If you have bothered to look at my post you see that I said that on a small boat with low free board you do not have a problem of trim and balance (meaning that you can corect the trim with the engine if you need to and the balance you can distribute the weight round so that it does not lean on one side. - since I thought you are an expert in boats you will understand that but......... )
Now on a bigger boat is much more difficult to adjust all that (I expect that you will agree) and therefore you need trim tabs.
Cabin RIBS have high free board (and also speed is a factor but we will leave this out as we assume that the boats we are talking about do over 15 knots). Free board distance plays an important role in the boat leaning over in high winds and triming is of importance (triming means bow triming i.e. bow going up or down and balancing i.e. not leaning on either side - hope that I made this clear ).
What all means (what did you say your degree was on?? By the way for lessons on basic naval architecture and engineering try an HND course), is that the higher the boat the more exposed to the beam wind is and the more is pushed down on one side and the more uncomfortable the ride becomes so you need the trim tab to correct this as well as the bow ride.
Boat manufactures who said this are too many to list (also it will help you to know that you should have a look in basic naval architecture and engineering books).

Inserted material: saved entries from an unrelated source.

Relaxed structures: MgCd5Se6

In MgCd5Se6, every Se atom was replaced by S or Te. Each began in the structure of MgCd5Se6, and the atoms and the lattice relaxed within its symmetry.

MgCd5Se6 (R3), relaxed in OFR2 (VASP):
{"group": "R3", "cell": {"a": 7.423, "c": 20.98}, "sites": [["Cd", "3a", 0, 0, 0.0021], ["Cd", "3a", 0, 0, 0.3322], ["Cd", "9b", 0.0012, 0.6644, 0.1662], ["Mg", "3a", 0, 0, 0.6669], ["Se", "3a", 0, 0, 0.2065], ["Se", "3a", 0, 0, 0.5447], ["Se", "3a", 0, 0, 0.8761], ["Se", "9b", 0.0091, 0.6686, 0.3738]]}

MgCd5S6 (R3), relaxed in OFR2 (VASP):
{"group": "R3", "cell": {"a": 7.121, "c": 20.058}, "sites": [["Cd", "3a", 0, 0, 0.0026], ["Cd", "3a", 0, 0, 0.3325], ["Cd", "9b", 0.001, 0.664, 0.1663], ["Mg", "3a", 0, 0, 0.6667], ["S", "3a", 0, 0, 0.2062], ["S", "3a", 0, 0, 0.545], ["S", "3a", 0, 0, 0.8762], ["S", "9b", 0.0112, 0.6688, 0.3734]]}

MgCd5Te6 (R3), relaxed in OFR2 (VASP):
{"group": "R3", "cell": {"a": 7.927, "c": 22.524}, "sites": [["Cd", "3a", 0, 0, 0.0007], ["Cd", "3a", 0, 0, 0.3326], ["Cd", "9b", 0.0007, 0.6657, 0.1662], ["Mg", "3a", 0, 0, 0.6666], ["Te", "3a", 0, 0, 0.2076], ["Te", "3a", 0, 0, 0.5432], ["Te", "3a", 0, 0, 0.8756], ["Te", "9b", 0.0042, 0.6676, 0.3745]]}

MgCd5S6 (R3), held on the lattice of MgCd5Se6, relaxed in r2SCAN (our DFT code):
{"group": "R3", "cell": {"a": 7.479, "c": 21.119}, "sites": [["Cd", "3a", 0, 0, 0.6668], ["Cd", "3a", 0, 0, 0.9989], ["Cd", "9b", 0.002, 0.6679, 0.1667], ["Mg", "3a", 0, 0, 0.3332], ["S", "3a", 0, 0, 0.1249], ["S", "3a", 0, 0, 0.456], ["S", "3a", 0, 0, 0.7929], ["S", "9b", 0.0009, 0.6749, 0.293]]}

MgCd5S6 (R3), held on the lattice of MgCd5Se6, relaxed in PBEsol (our DFT code):
{"group": "R3", "cell": {"a": 7.423, "c": 20.969}, "sites": [["Cd", "3a", 0, 0, 0.6666], ["Cd", "3a", 0, 0, 0.9992], ["Cd", "9b", 0.0015, 0.6673, 0.1668], ["Mg", "3a", 0, 0, 0.3331], ["S", "3a", 0, 0, 0.1251], ["S", "3a", 0, 0, 0.4567], ["S", "3a", 0, 0, 0.7926], ["S", "9b", 0.0006, 0.6723, 0.2927]]}

MgCd5S6 (R3), held on the lattice of MgCd5Se6, relaxed in OFR2 (VASP):
{"group": "R3", "cell": {"a": 7.423, "c": 20.979}, "sites": [["Cd", "3a", 0, 0, 0.6672], ["Cd", "3a", 0, 0, 0.9988], ["Cd", "9b", 0.0025, 0.6682, 0.1668], ["Mg", "3a", 0, 0, 0.333], ["S", "3a", 0, 0, 0.1247], ["S", "3a", 0, 0, 0.4556], ["S", "3a", 0, 0, 0.793], ["S", "9b", 0.0011, 0.6754, 0.293]]}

I have also asked some UK boat manufactures too and trim tab manufactures.
You will be supprised to know that they all said that these are TOYZS FOR THE BOYZS (I think the expression fits the description of someone I have never met doesn't it DIRK?? )
On a small RIB (up to 7/8 mtrs) trim tabs are not of much use (no that high free board, low boat weight, easy to move things on the boat to correct trim (i.e. leaning left or right ), engine trim use etc etc )!!!

Now can we have a serious discussion in this forum??